- ASSIGNED TASK:
According to the supplied passage, for how many months did the writer reside at the guru's commune in Oregon?

- SUPPLIED PASSAGE:
◆ ◆ ◆ ◆ ◆ ◆ ◆

Qualifications? Ha! I was an English Literature and Drama major before I dropped out of university. Unhappy fool that I was, I had no idea how good I had it there. I also studied acting and directing at Ryerson in Toronto, before I dropped out of that to launch out on a Spiritual Quest (no idea again what I was doing). I became the follower of a notorious guru for six years and spent 19 months residing at his commune in Oregon. This was early to mid eighties. There I met the love of my life, a Dutch goddess who was foolish enough to settle with me in Canada. I struggled mightily with the growing up thing for decades, receiving well deserved kicks in the butt from Lady M (nice touch that, don't mind stealing it from you), financial hardship, and our beautiful children.

For over 12 years I've been a one man home improvement company, doing renovations and remodeling here in Peterborough. I've known that writing is part of my destiny/fate all along but realized about 20 years ago that the person I was then A: had nothing to say and B: would never be able to feed his family with writing. Though brought up to be intellectual, working with my hands seemed to be good for me, so that was the direction I decided to go. I promised myself that when I was older, the kids grown, the writing thing would have my fullest possible attention. So here we are. My work helps the writing in that I'm constantly faced with new challenges, new people (clients), and new locales to work in.

Veneer preparer? I'm picturing a furniture shop, a small room in the back, a tousled, half mad, cockney figure moving between steaming pots of glue and test tubes filled with various stain concoctions..?

◆ ◆ ◆ ◆ ◆ ◆ ◆

- EXTRACTED ENTRIES:

Relaxed structures: Fddd RuAl2(101) on Pnma Ca2Ge(001)

1 cell of RuAl2(101) on 1 of Ca2Ge(001), with [10-1] along [010]; the film is strained by −3.1% and −4.4% in the plane and +1.6% along its normal. The learned potential PET-MAD placed the film on the substrate, for up to three pairs of terminations. DFT then relaxed up to 6 Å on each side of the interface, with the rest of the substrate held and the rest of the film rigid, and the same atoms of each slab alone.

The interface (44 Al, 20 Ca, 10 Ge and 22 Ru atoms), relaxed in r2SCAN+rVV10:
96
Lattice="4.8228 0 0 0 7.6155 0 0 0 57.6" pbc="T T F"
Ca 3.617 3.532 6.681
Ge 1.203 1.95 7.34
Ca 1.197 6.615 7.34
Ca 3.615 1.082 8.842
Ge 3.609 5.694 8.965
Ca 1.204 3.701 9.731
Ca 1.208 7.516 11.011
Ge 3.617 1.931 11.69
Ca 3.617 4.983 11.931
Ca 1.206 2.633 13.304
Ge 1.206 5.685 13.545
Ca 3.617 0.141 14.222
Ca 3.617 3.948 15.512
Ge 1.206 1.877 16.189
Ca 1.206 6.441 16.43
Ca 3.617 1.175 17.803
Ge 3.617 5.738 18.044
Ca 1.206 3.667 18.721
Ca 1.206 7.475 20.011
Ge 3.617 1.931 20.689
Ca 3.617 4.983 20.93
Ca 1.206 2.633 22.303
Ge 1.206 5.685 22.544
Ca 3.615 0.163 23.209
Ca 3.598 3.882 24.46
Ge 1.192 1.763 25.074
Ca 1.199 6.482 25.47
Ca 3.626 1.073 26.976
Ge 3.587 5.526 27.077
Ca 1.209 3.639 27.333
Al 1.248 0.809 29.47
Al 3.649 4.015 29.459
Al 3.611 6.767 29.503
Ru 3.64 1.54 29.821
Al 1.197 5.705 29.764
Ru 1.22 3.265 29.944
Al 4.72 0.189 31.712
Al 2.181 1.931 31.839
Al 2.32 4.557 31.776
Ru 4.686 5.273 31.814
Ru 2.292 7.104 31.781
Al 4.578 2.81 31.855
Al 3.338 0.776 33.891
Ru 0.91 1.444 33.931
Ru 3.313 3.325 33.933
Al 0.912 3.996 33.906
Al 3.304 5.799 33.905
Al 0.887 6.596 33.879
Al 1.968 0.161 36.018
Al 4.379 2.003 36.018
Al 1.968 2.769 36.019
Al 4.381 4.612 36.019
Ru 1.968 5.251 36.021
Ru 4.379 7.137 36.017
Al 0.633 0.804 38.124
Ru 3.044 1.444 38.126
Ru 0.632 3.329 38.122
Al 3.043 3.969 38.123
Al 0.632 5.811 38.123
Al 3.044 6.577 38.124
Al 4.118 0.161 40.228
Al 1.707 2.003 40.228
Al 4.119 2.769 40.229
Al 1.709 4.612 40.229
Ru 4.119 5.251 40.231
Ru 1.707 7.137 40.227
Al 2.784 0.804 42.334
Ru 0.372 1.444 42.336
Ru 2.782 3.329 42.332
Al 0.371 3.969 42.333
Al 2.783 5.811 42.333
Al 0.372 6.577 42.334
Al 1.446 0.161 44.438
Al 3.858 2.003 44.438
Al 1.447 2.769 44.439
Al 3.86 4.612 44.439
Ru 1.447 5.251 44.441
Ru 3.858 7.137 44.437
Ru 2.511 1.449 46.5
Ru 0.099 3.32 46.499
Al 2.551 6.583 46.55
Al 0.09 0.784 46.559
Al 2.501 3.987 46.561
Al 0.139 5.805 46.552
Al 1.24 1.959 48.623
Al 3.651 2.806 48.624
Ru 3.559 5.271 48.584
Ru 1.146 7.108 48.577
Al 3.531 0.196 48.706
Al 1.12 4.571 48.709
Ru 4.628 1.509 50.566
Ru 2.213 3.253 50.563
Al 2.265 5.651 50.831
Al 4.677 6.727 50.823
Al 2.198 0.762 50.978
Al 4.606 4.006 50.977

The strained slab of Fddd RuAl2(101) alone (44 Al and 22 Ru atoms), relaxed in r2SCAN+rVV10:
66
Lattice="4.8228 0 0 0 7.6155 0 0 0 34.56" pbc="T T F"
Al 1.289 0.772 6.516
Al 3.7 4.031 6.516
Al 1.188 5.667 6.707
Al 3.599 6.752 6.707
Ru 3.683 1.555 6.904
Ru 1.272 3.248 6.904
Al 4.732 0.227 8.798
Al 2.32 4.577 8.798
Al 2.22 1.969 8.879
Al 4.631 2.833 8.879
Ru 4.702 5.295 8.875
Ru 2.291 7.123 8.875
Al 3.338 0.793 10.953
Ru 0.915 1.462 10.973
Ru 3.326 3.341 10.973
Al 0.927 4.01 10.954
Al 3.3 5.805 10.956
Al 0.888 6.613 10.955
Al 1.975 0.176 13.07
Al 4.386 2.018 13.07
Al 1.976 2.784 13.071
Al 4.388 4.627 13.071
Ru 1.975 5.266 13.073
Ru 4.386 7.152 13.069
Al 0.64 0.819 15.176
Ru 3.051 1.459 15.178
Ru 0.639 3.344 15.174
Al 3.05 3.984 15.175
Al 0.639 5.826 15.175
Al 3.051 6.592 15.176
Al 4.126 0.176 17.28
Al 1.714 2.018 17.28
Al 4.127 2.784 17.281
Al 1.716 4.627 17.281
Ru 4.126 5.266 17.283
Ru 1.714 7.152 17.279
Al 2.791 0.819 19.386
Ru 0.379 1.459 19.388
Ru 2.79 3.344 19.384
Al 0.378 3.984 19.385
Al 2.79 5.826 19.385
Al 0.379 6.592 19.386
Al 1.454 0.176 21.49
Al 3.865 2.018 21.49
Al 1.455 2.784 21.491
Al 3.867 4.627 21.491
Ru 1.454 5.266 21.493
Ru 3.865 7.152 21.489
Al 0.097 0.799 23.612
Ru 2.518 1.464 23.552
Ru 0.106 3.335 23.551
Al 2.508 4.002 23.613
Al 0.146 5.82 23.604
Al 2.558 6.598 23.602
Ru 3.566 5.287 25.636
Ru 1.153 7.123 25.629
Al 1.247 1.974 25.675
Al 3.659 2.821 25.677
Al 3.538 0.211 25.758
Al 1.127 4.586 25.761
Ru 4.635 1.524 27.618
Ru 2.22 3.268 27.615
Al 2.272 5.666 27.883
Al 4.684 6.742 27.876
Al 2.206 0.777 28.03
Al 4.613 4.021 28.029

◆ ◆ ◆ ◆ ◆ ◆ ◆

- RESPONSE TO THE TASK:
19 months